EU foreign affairs chief Federica Mogherini today called for an “immediate ceasefire” in Turkey’s Kurdish-dominated region where the Turkish army is waging a relentless campaign against Kurdistan Workers’ Party (PKK) militants.
“We call for an immediate ceasefire in the southeast and strongly condemn all kinds of terrorism,” Mogherini told a joint press conference with Turkish ministers in Ankara.
“We are ready to contribute with regards to the Kurdish peace process. We have an imminent interest on that because it can affect the security in the region, and in the broader sense, the EU,” added European Union Enlargement Commissioner Johannes Hahn.
After a more than two-year ceasefire, fighting resumed last summer between Turkish security forces and the PKK, dashing hopes of ending a conflict that has killed more than 40,000 people since 1984.
But Turkey’s EU Affairs Minister Volkan Bozkir vowed no let-up in the campaign against the PKK, which has since staged a string of attacks against security forces.
“As a sovereign state, Turkey will continue its struggle against all terrorist organisations, including the PKK, which are threatening its national security,” he said.
“In doing so, we try to protect the rights of our citizens.”

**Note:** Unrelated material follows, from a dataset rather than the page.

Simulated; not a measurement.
{"formula": "SrCa5Po6", "space_group": "C2/m", "property": "relaxed structure and formation energy", "method": {"name": "r²SCAN+rVV10", "program": "our DFT code", "known_error": "On compounds with a large volume per atom in our tests, it missed measured formation enthalpies by 0.06 eV per atom and volumes by 1.7% on average."}, "notes": ["A learned potential took the relaxation's first steps, and DFT finished it. No distortion of lower symmetry was looked for, except any that an order of spins or orbitals brings, so the crystal may be unstable against one.", "The values with spin–orbit coupling rest on a further run, with no atom moved. All the others leave it out. In our tests on six compounds, our DFT code and VASP differed by 0.01 eV per atom on average in the coupling's effect on the formation energy.", "The hull is built from a list of measured and predicted phases of these elements, in the same method. Most of those were relaxed by a learned potential and then loosely by DFT, which in a few left the potential's cell as it was.", "Without spin–orbit coupling, which lowers free atoms of Tl, Pb, Bi and Po, the cohesive energy is too high.", "The density takes Po's mass number as 209.", "A label such as Ca1 counts that element's sites, in the structure's order.", "Our list of phases has no other structure of this formula, so none was compared.", "Nearly all the compounds of Po from which the hull is built are copies of like elements' compounds, so a missing competing phase is likelier than usual.", "Polonium has no stable isotope, so this crystal is radioactive.", "Without spin–orbit coupling, the gap in r²SCAN+rVV10 of a compound of Pb, Bi or Po can be far wider than the real one, as it is in PbTe and Bi₂Te₃.", "With spin–orbit coupling a gap in r²SCAN+rVV10 is usually too narrow, so it needn't be nearer the real one than the gap without."], "values": {"formation_energy_eV_per_atom": -1.649, "energy_above_hull_meV_per_atom": 5, "cohesive_energy_eV_per_atom": 3.96, "band_gap_eV": 1.75, "gap_is_direct": false, "least_direct_gap_eV": 2.44, "density_g_per_cm3": 6.07, "volume_Å3_per_atom": 35.18, "magnetic_order": "none", "formation_energy_with_spin_orbit_eV_per_atom": -1.537, "band_gap_with_spin_orbit_eV": 0.97, "least_direct_gap_with_spin_orbit_eV": 1.69, "dimensions_of_bonding": 3, "is_polar": false, "nearest_neighbours_Å": {"Ca–Po": 3.21, "Sr–Po": 3.34}, "neighbours": {"Sr": "6 Po at 3.34 Å [octahedron]", "Ca1": "6 Po (2 at 3.21 and 4 at 3.28 Å) [octahedron]", "Ca2": "6 Po (4 at 3.27 and 2 at 3.28 Å) [octahedron]", "Ca3": "6 Po (2 at 3.23, 2 at 3.27 and 2 at 3.28 Å) [octahedron]", "Po1": "5 Ca (1 at 3.21, 2 at 3.27 and 2 at 3.28 Å) and 1 Sr at 3.34 Å", "Po2": "5 Ca (1 at 3.23, 2 at 3.27 and 2 at 3.28 Å) and 1 Sr at 3.34 Å"}, "lowest_mixture_of_other_formulas": [{"formula": "CaPo", "space_group": "Fm-3m", "share_of_atoms": 0.833, "formation_energy_eV_per_atom": -1.632, "structure_is_by_analogy": true}, {"formula": "SrPo", "space_group": "Fm-3m", "share_of_atoms": 0.167, "formation_energy_eV_per_atom": -1.764}], "energy_above_that_mixture_meV_per_atom": 5}, "structure": {"cell": {"a": 8.027, "b": 13.902, "c": 8.025, "beta": 109.49}, "sites": [["Sr", "2a", 0, 0, 0], ["Ca", "2d", 0, 0.5, 0.5], ["Ca", "4g", 0, 0.3326, 0], ["Ca", "4h", 0, 0.1646, 0.5], ["Po", "4i", 0.2562, 0, 0.7463], ["Po", "8j", 0.2447, 0.3297, 0.7455]], "relaxed_in": "r²SCAN+rVV10", "before_relaxation": {"source": "a guess, made by putting other elements into another crystal's structure, with its cell estimated from like compounds, by learned potentials and a fit to DFT's volumes", "space_group": "C2/m", "cell": {"a": 8.07, "b": 13.979, "c": 8.065, "beta": 109.51}, "sites": [["Sr", "2a", 0, 0, 0], ["Ca", "2d", 0, 0.5, 0.5], ["Ca", "4g", 0, 0.3327, 0], ["Ca", "4h", 0, 0.1658, 0.5], ["Po", "4i", 0.255, 0, 0.7461], ["Po", "8j", 0.2456, 0.3303, 0.7465]]}}, "notes_on_the_results": {"notes": ["The formation energy is relative to fcc Sr (ferromagnetic in r²SCAN+rVV10, unlike the real metal; the moments lower that metal by about 8 meV per Sr atom), fcc Ca and simple cubic Po.", "The relaxed crystal is itself among the listed phases, one built by analogy with a form of SrCa₅Te₆.", "No moments survive from a start with parallel spins.", "The band gap is indirect, from Γ to the zone-boundary point k = (0, 1, 0). The least direct gap lies at Γ. Here k is in the reciprocal axes of the conventional cell."]}, "run_times": {"relaxation_and_ground_state": ["The learned potential PET-MAD, first guess at the structure, which DFT may not use (12 atoms): 10 s on 4 vCPUs (Intel Xeon).", "Our DFT code, r²SCAN+rVV10 single point, 2 runs (12 atoms): 42 s (20 k-points) and 1.9 min (3×3×3 k-mesh, spin-polarised) on 4 vCPUs (Intel Xeon).", "Our DFT code, r²SCAN+rVV10 relaxation, 2 runs (12 atoms): 49 s (96 k-points, 2 steps) and 2.1 min (3×3×3 k-mesh, 9 steps) on 16 vCPUs (Intel Xeon).", "Our DFT code, r²SCAN+rVV10 single point with band energies, 2 runs (12 atoms, 3×3×3 k-mesh): 34 s (bands at 72 k-points) and 43 s (bands at 75 k-points) on 16 vCPUs (Intel Xeon).", "Our DFT code, r²SCAN+rVV10+SOC single point with band energies, 2 runs (12 atoms, 20 k-points): 88 s (bands at 11 k-points) and 34 min (with a search for the band edges over many further k-points) on 16 vCPUs (Intel Xeon).", "Together these used 11 vCPU-hours."]}}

Vowing to flush out the PKK from Turkey’s urban centres, the authorities have in recent weeks enforced curfews in three locations in the southeast to back up military operations that activists say have killed dozens of civilians.
Prosecutors have launched a vast investigation into over 1,200 academics for engaging in “terrorist propaganda” by signing a petition urging Ankara to halt “its deliberate massacres” in the Kurdish-majority region.